### Work item A
Using the review of Top Graduate Zhang Xie, decide whether each statement agrees with it. Reply yes or no to each, and quote the words that settle it. (i) The volume of the Yongle Collectanea was discovered in a library in Beijing. (ii) The volume was found to contain three dramatic texts. (iii) The version of the play that has been passed down probably dates to around the fifteenth century.
### Work item B
List every term or title that the review of Top Graduate Zhang Xie follows with Chinese characters in parentheses, and give the characters with each one.

### Excerpt
=== Begin Enclosure ===

B+ : solid theater and good fun, and with a clever (if far-fetched) resolution

See our review for fuller assessment.




The complete review's Review:

       Top Graduate Zhang Xie is, as the subtitle explains, 'The Earliest Extant Chinese Southern Play' -- i.e. the oldest known example of the nanxi (南戲) tradition. Nanxi dates back to ca. the twelfth century, and Top Graduate Zhang Xie appears to be an early example, but in the version that has been passed down here probably dates to around the fifteenth century.
       Top Graduate Zhang Xie is, in fact, a relatively recent (re-)discovery: as translator Regina S. Llamas explains in her Preface, a copy of a volume of the Yongle Collectanea (永樂大典; the massive but largely lost Yongle Encyclopædia compiled between 1403 and 1408) was discovered in a second-hand bookshop in London in 1920, and was (eventually) found to contain three dramatic texts, including this one (the other two being adaptations of northern zaju (雜劇) plays).
       (As Llamas notes: "Top Graduate must have undergone some editorial process to homogenize the language and format to include it in an imperial encyclopedia, but the changes may not have been so comprehensive, because the aim was to include an example of a widespread performance art".)

=== End Enclosure ===

### Recorded information
=== Begin Enclosure ===

Relaxed structures from a DFT study of P on N's site at the extrinsic stacking fault on (0001) in GaN (P63mc)

They can include metastable forms and reference structures, such as a clean host or a free molecule. Learned potentials proposed many of the starting structures, and made any amorphous part.

A guest at one site (Ga132N131P), relaxed in r2SCAN:
264
Lattice="9.551 -5.5143 0 0 11.0286 0 0 0 28.5262" pbc="T T T"
N 7.956 -2.755 1.932
N 3.184 -0.003 1.934
N 6.371 -0.002 1.927
N 9.547 0.002 1.932
N 1.59 2.758 1.934
N 4.779 2.758 1.934
N 7.963 2.759 1.932
N 3.184 5.517 1.927
N 6.372 5.516 1.932
N 9.548 5.512 1.927
N 1.592 8.267 1.932
N 4.776 8.266 1.932
Ga 6.368 -3.677 2.577
Ga 9.544 -3.68 2.564
Ga 4.783 -0.924 2.564
Ga 7.959 -0.919 2.577
Ga 3.184 1.838 2.566
Ga 6.375 1.834 2.564
Ga 1.592 4.603 2.564
Ga 4.777 4.603 2.564
Ga 7.96 4.595 2.577
Ga 0 7.352 2.577
Ga 3.184 7.352 2.577
Ga 1.586 10.105 2.564
N 6.368 -3.676 4.527
N 9.537 -3.683 4.509
N 4.789 -0.929 4.509
N 7.959 -0.918 4.529
N 3.184 1.838 4.52
N 6.383 1.831 4.509
N 1.591 4.611 4.509
N 4.778 4.611 4.509
N 7.961 4.596 4.529
N 0.001 7.352 4.527
N 3.184 7.351 4.529
N 1.579 10.1 4.509
Ga 3.184 -0.029 5.114
Ga 1.568 2.771 5.114
Ga 4.801 2.771 5.114
Ga 7.956 -2.756 5.17
Ga 0.003 0.001 5.171
Ga 6.366 0.001 5.171
Ga 9.549 0.002 5.17
Ga 7.963 2.758 5.169
Ga 3.184 5.512 5.171
Ga 6.371 5.517 5.17
Ga 1.592 8.268 5.17
Ga 4.777 8.268 5.17
N 3.184 -0.044 7.047
N 1.554 2.78 7.047
N 4.815 2.78 7.047
N 7.954 -2.752 7.121
N 0.011 0.007 7.129
N 6.357 0.006 7.129
N 9.544 0.003 7.121
N 7.966 2.763 7.121
N 3.184 5.502 7.129
N 6.376 5.517 7.121
N 1.594 8.264 7.121
N 4.775 8.264 7.121
Ga 3.184 1.838 7.508
Ga 6.368 -3.676 7.763
Ga 1.602 -0.925 7.765
Ga 4.767 -0.925 7.765
Ga 7.952 -0.914 7.767
Ga 0 1.85 7.765
Ga 6.369 1.85 7.765
Ga 1.582 4.591 7.765
Ga 4.787 4.591 7.765
Ga 7.968 4.6 7.767
Ga 3.184 7.344 7.767
Ga 0.001 7.353 7.763
N 6.368 -3.675 9.716
N 9.477 -3.662 9.725
N 4.802 -0.99 9.725
N 7.942 -0.908 9.722
P 3.185 1.839 9.722
N 6.443 1.852 9.725
N 7.978 4.606 9.722
N 1.544 4.654 9.725
N 4.825 4.655 9.725
N 3.184 7.332 9.722
N 0.001 7.353 9.715
N 1.566 10.038 9.725
Ga 7.913 -2.736 10.371
Ga 0.017 0.01 10.362
Ga 6.352 0.01 10.362
Ga 9.51 0.031 10.371
Ga 8.007 2.779 10.371
Ga 3.184 5.496 10.362
Ga 6.41 5.545 10.371
Ga 1.587 8.221 10.371
Ga 4.782 8.221 10.371
Ga 3.184 -0.231 10.463
Ga 1.392 2.874 10.463
Ga 4.977 2.874 10.463
N 7.946 -2.745 12.33
N 0.01 0.006 12.32
N 6.359 0.006 12.32
N 9.535 0.007 12.33
N 7.973 2.769 12.33
N 3.184 5.505 12.32
N 6.385 5.521 12.33
N 1.596 8.255 12.33
N 4.773 8.255 12.33
N 3.184 -0.05 12.398
N 1.548 2.783 12.398
N 4.82 2.783 12.398
Ga 7.971 -4.584 12.97
Ga 6.353 -1.833 12.97
Ga 9.513 -1.815 13.016
Ga 1.593 0.92 12.979
Ga 4.776 0.92 12.979
Ga 7.948 0.931 12.97
Ga 3.184 3.677 12.979
Ga 6.406 3.699 13.016
Ga 1.589 6.419 12.97
Ga 4.78 6.419 12.97
Ga 3.184 9.147 13.016
Ga 0.015 9.195 12.97
N 7.965 -4.591 14.924
N 6.361 -1.835 14.924
N 1.592 0.919 14.934
N 4.776 0.919 14.934
N 7.954 0.924 14.924
N 3.184 3.677 14.934
N 1.591 6.427 14.924
N 4.777 6.427 14.924
N 0.007 9.193 14.924
N 9.536 -1.829 14.956
N 6.383 3.686 14.955
N 3.184 9.173 14.955
Ga 6.368 -3.676 15.562
Ga 1.595 -0.919 15.574
Ga 4.773 -0.919 15.574
Ga 7.945 -0.911 15.579
Ga 0.001 1.841 15.575
Ga 3.184 1.838 15.572
Ga 6.366 1.841 15.574
Ga 1.59 4.593 15.575
Ga 4.777 4.593 15.575
Ga 7.974 4.604 15.579
Ga 3.184 7.336 15.579
Ga 0 7.353 15.562
N 6.367 -3.677 17.515
N 1.592 -0.92 17.525
N 4.775 -0.92 17.524
N 7.954 -0.916 17.527
N 0 1.838 17.525
N 3.184 1.838 17.523
N 6.367 1.838 17.524
N 1.591 4.595 17.525
N 4.776 4.595 17.525
N 7.965 4.598 17.527
N 3.184 7.346 17.527
N 0 7.352 17.515
Ga 7.958 -2.757 18.162
Ga 0.003 0.001 18.168
Ga 3.184 0 18.165
Ga 6.364 0.001 18.168
Ga 9.55 0 18.162
Ga 1.592 2.757 18.165
Ga 4.775 2.757 18.165
Ga 7.961 2.757 18.162
Ga 3.184 5.51 18.168
Ga 6.369 5.515 18.162
Ga 1.592 8.269 18.162
Ga 4.776 8.269 18.162
N 7.959 -2.758 20.111
N 0.001 0 20.115
N 3.183 -0.001 20.113
N 6.366 0 20.115
N 1.592 2.756 20.113
N 4.775 2.756 20.113
N 7.959 2.756 20.111
N -0.001 5.514 20.111
N 3.183 5.512 20.115
N 6.367 5.514 20.111
N 1.591 8.27 20.111
N 4.775 8.27 20.111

=== End Enclosure ===

### Worked solution A
(i) No: "was discovered in a second-hand bookshop in London in 1920".
(ii) Yes: "found to contain three dramatic texts".
(iii) Yes: "in the version that has been passed down here probably dates to around the fifteenth century".

### Worked solution B
- nanxi: 南戲
- Yongle Collectanea: 永樂大典
- zaju: 雜劇